Knowing that we want to capture the aroma of hops by adding them to the fermenter, it’s now a case of deciding how to go about that. When should we add the hops? How much should we use? How long should they be in the fermenter for, before being removed? Again these are all questions that have many answers, depending on who you ask.
When To Add Dry Hops To The Fermenter?
When I first started home brewing the consensus was, if you are going to dry hop, wait till primary fermentation is over, transfer the beer to a secondary fermenter and then add the dry hops.
At the present time, the consensus has changed, it seems to be generally agreed upon now that adding dry hops as soon as the primary fermentation slows down (just above your final gravity) is the optimum time to add dry hops.
If you’re reading this in the future who is to say the consensus hasn’t changed again.

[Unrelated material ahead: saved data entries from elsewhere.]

Crystal	Case	Functional	Remark	Result
bare Ru(0001)	(cyclopentadienyl)tris(dimethylamido)hafnium adsorbed on a full inhibitor layer of C6H6 (bound by C6H6 → C6H6*; 2.5 per nm²), 1.57 nm² cell	r2SCAN+rVV10	not checked against measurements	molecular adsorption energy (negative if bound) -0.83 eV
Ir(111), with a quarter layer of O in fcc hollows (2×2)	C atom (bonded to H and 2 C, and to O of the surface) of intact adsorbed aniline, coverage 0.98 per nm²	r2SCAN ΔSCF on r2SCAN+rVV10 geometries	its lab check passed, but had no case like this; a bond of the surface opens	core-level C 1s binding energy (from the Fermi level, calibrated to one measured line) 285.64 eV
Br⁻ formation from gaseous TiBr4 by electron-induced ion-pair dissociation, leaving TiBr3⁺	-	r2SCAN-D4//ωB97X-D3(BJ)	not checked against measurements	thermochemical threshold energy at 0 K 8.57 eV
first intermediate in the aqueous cleavage of the Ta-O bond of TaO(OH)2-OTaO(OH)2 (a cluster model of Ta2O5) by NH2OH (by its O)	3 further explicit waters, etchant at 1 mol/L, a path on which the metal first binds the new group; at this point: with the bond whole and a new group other than water on the metal	B3LYP-D4/C-PCM	-	Ta-O distance (bond to the leaving group) 1.924 Å
α-quartz SiO2(0001) with 9.7 geminal silanols per nm²	etch step (*O)SiF3 + H2O(g) → *OH + SiF3(OH)(g) (H2O breaking the last Si-O back bond; once the site has reacted with 1 HF), 1.44 nm² cell	HSE06-D3(BJ)//r2SCAN+rVV10	not checked against measurements	adsorption energy before reaction (negative if bound) -0.42 eV; reaction energy (from the separated reactants to the separated products) 0.13 eV; reaction energy (from the separated reactants to the separated products, at the best site found) 0.09 eV; reaction energy (from the separated reactants to the adsorbed products, before desorption) -0.38 eV; desorption energy of the gaseous product 0.51 eV
gaseous GeCl2(NSi2H6)	name: dichloro(disilylamido)germanium	ωB97M-V//ωB97X-D3(BJ)	not checked against measurements	adiabatic electron affinity 3.63 eV
fluorinated (-111) surface of monoclinic HfO2 with 18.3 F atoms per nm²	ligand transfer F* + Sn(acac)2 → acac* + SnF(acac), which hands acac to a top Hf atom (originally bonded to 5 F and 3 O), 1.31 nm² surface cell	rev-vdW-DF2//r2SCAN+rVV10	not checked against measurements; the starting site has a lower form; the surface is metastable, as it has a lower form	adsorption energy before reaction (negative if bound) -0.64 eV; reaction energy (from the separated reactants to the separated products) -0.59 eV; reaction energy (from the separated reactants to the adsorbed products, before desorption) -1.89 eV; desorption energy of the gaseous product 1.30 eV
amorphous In-Ga-Zn oxide (In:Ga:Zn = 4:2:3)	Ga atom (bonded to 4 O; 3.08 Å from the defect) at interstitial H (charge +1; as a hydroxyl; nearest metals Zn at 2.3 Å, Zn at 2.4 Å, In at 2.7 Å, In at 2.8 Å and Ga at 2.9 Å)	r²SCAN	such values missed their lab check; a learned potential made the glass; the structure isn't a minimum in HSE06; includes a lasting rearrangement of the glass; the sign means little, as η is near 1	quadrupole coupling C_Q of ⁷¹Ga -19.6 MHz; field-gradient asymmetry η 0.98
H-doped Σ9 (221)[1-10] symmetric tilt grain boundary of fcc Cu	area per solute atom of 0.77 nm²	PBEsol	only its sign in r2SCAN was checked against measurements	Rice-Wang change in the work of separation per solute atom (negative if embrittling) (solute at its most stable site on either fracture surface) -0.53 eV
amorphous multicomponent oxide with In, Ga and Zn cations in a mole ratio of 5:1:6	O atom (bonded to 2 In and 2 Zn at 1.94 to 2.23 Å), defect-free quenched configuration #4	HSE06 on r2SCAN geometries	such values missed their lab check; a learned potential made the glass	quadrupole coupling C_Q of ¹⁷O 1.65 MHz
zinc-blende CdTe	Sn incorporated on the Te sublattice (SnTe), μ_i = μ_i(pure element) for every species	HSE06	not checked against measurements	formation energy with Fermi level at valence band top (charge -2) 5.64 eV
PF3 adsorbed on Mo(110)	surface cell area 1.12 nm²	rev-vdW-DF2	-	mean adsorption energy per adsorbate (negative if bound) (0.9 per nm²) -1.54 eV; mean adsorption energy per adsorbate (negative if bound) (1.8 per nm²) -1.55 eV; mean adsorption energy per adsorbate (negative if bound) (2.7 per nm²) -1.55 eV; mean adsorption energy per adsorbate (negative if bound) (3.6 per nm²) -1.57 eV; mean adsorption energy per adsorbate (negative if bound) (4.5 per nm²) -1.56 eV; mean adsorption energy per adsorbate (negative if bound) (5.3 per nm²) -1.45 eV
5-layer stack of BN in Ab Bc Cb Ba Ac stacking	bottom-up stacking notation, uppercase anions	optB86b-vdW	not checked against measurements	mean electrostatic potential at layer 2's atoms minus layer 1's (from the bottom) 161.1 mV; mean electrostatic potential at layer 3's atoms minus layer 2's (from the bottom) 8.0 mV; mean electrostatic potential at layer 4's atoms minus layer 3's (from the bottom) 141.6 mV; mean electrostatic potential at layer 5's atoms minus layer 4's (from the bottom) 117.9 mV
O-site vacancy in 5:1 Ga:Zn amorphous oxide (cation atomic ratio)	174-atom model no. 1	DD-PBE0	a learned potential made the glass; not checked against measurements; corrected for the glass's own relaxation; a lower path may be missing	long-range migration barrier from the deepest site (charge +2) 2.01 eV
monoclinic (P21/c) HfO2 with Fe on 18.8% of the cation sites and compensating vacancies on 4.69% of the O sites	stress-free, one quasi-random Hf26Fe6O61 cell	r2SCAN+rVV10	an electronic state is unsure	density 9.148 g/cm³; effective polar phonon frequency 337 cm-1
amorphous Ga-Zn mixed oxide with a molar Ga-to-Zn ratio of 2:1	O atom (bonded to 2 Ga and 1 Zn; 2.97 Å from the defect) at an O vacancy holding one H (charge +1; as H on metal; the missing O was bonded to 3 Ga; nearest metals Ga at 1.8 Å, Ga at 2.0 Å, Ga at 2.3 Å, Zn at 3.2 Å and Ga at 3.3 Å)	LAK on r2SCAN geometries	such values missed their lab check; a learned potential made the glass	quadrupole coupling C_Q of ¹⁷O 5.52 MHz
La-doped wurtzite Zn0.67Mg0.33O with La on 12.5% of cation sites and charge-compensating vacancies on 6.25% of cation sites	zero stress, one Zn23Mg16La6O48 special quasirandom structure (SQS)	LDA	not checked against measurements	lattice constant a 3.290 Å; lattice constant c 5.082 Å
Ge dangling bond with two Ge back bonds and one O back bond near the Ge(001)/HfO2 interface after H addition	0.3 Å inside the Ge from interface 2, where its bottom (001) surface meets HfO2	HISS	one site in one model; shallow levels aren't counted; a lower structure may be missing	stable charge across the gap of Ge 0.00 e
aqueous conversion of [Cu(C4H13N3)(H2O)]⁺ (roughly tetrahedral, singlet, ligand bound by 3 amine N) to [Cu(C4H13N3)(H2O)2]⁺ (seesaw, singlet, ligand bound by 2 amine N)	balanced by liquid water; ligand, in any protonation state: diethylenetriamine	PBE0-D3(BJ)/SMD//B3LYP-D4 with no outer waters	not checked against measurements	standard Gibbs energy change at 25 °C 14.8 kJ/mol
amorphous InGaZnO4	O atom (bonded to 3 In and 1 Ga; 2.28 Å from the defect) at an O vacancy (charge +2; the missing O was bonded to 3 In and 1 Ga; nearest metals Ga at 2.1 Å, In at 2.3 Å, In at 2.4 Å, In at 2.5 Å and Zn at 3.1 Å)	LAK on r2SCAN geometries	such values missed their lab check; a learned potential made the glass; includes a lasting rearrangement of the glass	quadrupole coupling C_Q of ¹⁷O 3.05 MHz
Ruddlesden-Popper phase Ca3Hf2O7	stress-free, space group Cmc21	PBEsol	not checked against measurements	lowest zone-center optical phonon (24-atom cell, no LO-TO splitting) 77 cm-1; highest zone-center optical phonon (24-atom cell, no LO-TO splitting) 772 cm-1
CHCHCHCHCCH(ads) → CHCHCH(ads) + CHCCH(ads) on PtSi(011) with Si termination, axes b < a < c	-	harmonic transition-state theory on rev-vdW-DF2	this method missed its lab check on barriers	log10 of the forward rate constant in s⁻¹ (200 °C) -1.7; log10 of the forward rate constant in s⁻¹ (300 °C) 0.9; log10 of the forward rate constant in s⁻¹ (400 °C) 2.8; log10 of the backward rate constant in s⁻¹ (300 °C, per site at unit coverages) 1.1
gaseous TiF2(NMe2)⁻	triplet, anion of: (dimethylamido)difluorotitanium	PBE0-D3(BJ)//ωB97X-D3(BJ)	a ground state's spin is unsure	electronic energy of the singlet relative to the triplet 0.22 eV
acid-mediated hydrolysis of the silicon–fluorine bond by aqueous H3O⁺ on a halogen-etched silicon surface modeled as a SiH(SiH3)2–F cluster	3 additional explicit H₂O, etchant at 1 mol L⁻¹, alternative pathway (direct, no adduct) rather than the lowest found	ωB97M-V/C-PCM//B3LYP-D4	this method missed its lab check; rough, as a constrained structure stands in for a saddle; probably too high, as the hydronium must stay beside the bond	Gibbs energy barrier at 25 °C (largest rise from the reactants or any minimum reached first) 103.2 kJ/mol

Out of the two choices above, the latter, which is to add the dry hops as soon as primary fermentation has finished is a lot simpler, easier and less hassle. This is the method I prefer, having used this method for 5 – 6 years now.
Basically, the idea is that adding the dry hops shortly after the bulk of vigorous fermentation activity has subsided means that there is plenty of CO2 being produced to counteract any oxygen that is introduced by dry hopping. The hops also stand a better chance of moving around in contact with the beer as there is plenty of movement from the CO2 . The more hops in contact with the beer the easier it is to extract the aroma. If the hops are floating on the surface there is less contact.

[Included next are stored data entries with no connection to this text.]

Calculated properties

Within GGA-PBEsol, Si on a lattice site in a sheet of C (+3.2% in-plane biaxial strain, 1 in 32 substituted) is found to have an electron affinity of 4.29 eV. NbMo2S6 (Cm) was studied in PBE+D3(BJ), where its lattice constant a equals 5.559 Å, its lattice constant b equals 9.631 Å, its lattice constant c equals 6.119 Å, its density equals 5.074 g/cm³, its mean distance to the nearest neighbour equals 2.407 Å and its mean distance from Nb to its 6 nearest neighbours equals 2.443 Å. NbO₇ScY₂ (#8) was studied in MACE-MPA-0 (machine-learned potential), where its volume equals 16.4 Å³/atom. GeSiW(010) surface (#63) (12.1 Å thick) was studied in PW91, where its density of states within about 0.2 eV of the Fermi level equals 0.491 states/eV per atom. BCLi(11-20) surface (#194) (8.2 Å thick) was studied in PBE0@PBE, where its computed band gap equals 2.42 eV. AsGa₂N (#115) was studied in GGA-PBEsol, where its density equals 5.779 g/cm³, its mean distance to the nearest neighbour equals 2.133 Å, its mean distance from As to its 4 nearest neighbours equals 2.368 Å and its mean distance from N to its 4 nearest neighbours equals 2.055 Å. Within DFT-LDA, Ga-site Si (site 2 of 2) in Ga₂In₂Se₃Te (#156) (substitution level 1/8) is found to have a computed gap between filled and empty levels of 0.000 eV. Within PBE0@PBE, HfO₄Si(110) surface (#216) (5.8 Å thick) is found to have a computed smallest direct gap of 3.443 eV. Ag₂Au₃Cu₇ (#115) was studied in PET-OMat-S (machine-learned potential), where its elastic constant C44 equals 44.17 GPa. A sheet of Sb2SSeTe (R3m) (3 layers) was studied in PBEsol+D3 (remark: doubtful), where its electron affinity equals 4.39 eV. Within rSCAN, hcp Li(0001) surface (5.1 Å thick) is found to have a surface energy of 0.49 J/m2. LaO₄Sb (#36) was studied in SevenNet-0 (machine-learned potential), where its volume equals 14.1 Å³/atom.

Simulation summary

Compound & Symmetry & Case & Theory & Remark & Result \\
\hline
non-crystalline In–Ga–Zn oxide with [In]:[Ga]:[Zn] = 3:2:1 & - & In atom (bonded to 4 O; to 5 O without the defect; 2.33 Å from the defect) at an O vacancy (charge 0; the missing O was bonded to 2 In and 1 Zn; nearest metals In at 1.6 Å, In at 2.3 Å, Ga at 2.8 Å, Zn at 2.9 Å and Ga at 3.4 Å) & HSE06 on r2SCAN geometries & such values missed their lab check, which had only other elements; a learned potential made the glass & ¹¹⁵In C_Q -233 MHz \\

As a general rule wait for airlock activity to slow down bubbling, so around 2 – 3 days and then add your dry hops.
Pellet Hops vs. Leaf Hops
Both leaf and pellet hops can be used and I would bet you wouldn’t be able to tell the difference between a beer that is dry hopped with one over the other. Deciding on whether to use leaf or pellet hops then really comes down to what is the easiest and most convenient.

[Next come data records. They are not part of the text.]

Simulation summary

compound, space group, theory, formation energy per atom [eV atom⁻¹]
cubic SbP3N6, P-43m, r2SCAN+rVV10, -0.39
rhombohedral MoGa6Al7Sb6As7P, R3, r2SCAN+rVV10, -0.25
orthorhombic W6MoReSi16, Pmma, DFT-r2SCAN, -0.33
ThOs2Si, Cmcm, r2SCAN+rVV10, -0.59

| Crystal | Space group | Case | Functional | Computed E_gap [eV] | measured |
|---|---|---|---|---|---|
| tetragonal Cu₂NF | P4̄m2, no. 115 | uniaxial strain ε = +1.2% along [110] | PBE | 0.00 | - |
| trigonal ordered In₀.₅Al₀.₅N | P3m1, no. 156 | - | HSEsol | 2.05 | In0.5Al0.5N (alloy, wurtzite, P63mc): optical gap 2.56 eV (film, sputtered on sapphire, degenerate n-type 10^20-10^21 cm-3, Burstein-Moss shifted) |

I am a fan of using pellet hops to dry hop.
Basically, I weigh out the pellet hops, open up the fermenter and toss them straight in, no bags or strainers just loose into the primary fermenter. What happens straight away is the pellet completely disintegrate giving you maximum contact with the beer. Leave the fermenter until you are ready to rack the beer and most of the hop particles will have sunk to the bottom so separating the hops isn’t an issue. Just syphon the beer with a racking cane.
Leaf hops, on the other hand, are more difficult as they tend to float, meaning contact with the beer is reduced. A mesh bag to contain the hops with a sanitised ball bearing is a good way to hold the hops down in the beer.
How Long To Dry Hop For?
In terms of getting the aroma from the dry hops into the beer, it can be as little as 2 – 3 days contact time. It doesn’t take all that long to extract the aroma. Of course, you can leave the beer in contact with the hops for longer, I tend to leave the beer on the hops for around 7 days and by that time it’s time to rack and keg or bottle the beer anyway.
There is a theory that too long of a dry hop period can extract vegetal flavours but I have never experienced it myself. I have left dry hops in for 2 weeks before and didn’t pick up any vegetal character myself, but the jury is still out.
Dry hopping isn’t an exact science and I feel that the process to use is the one you find easiest and have the most success with. I am always looking for ways to make brewing simpler whilst maintaining quality and flavour.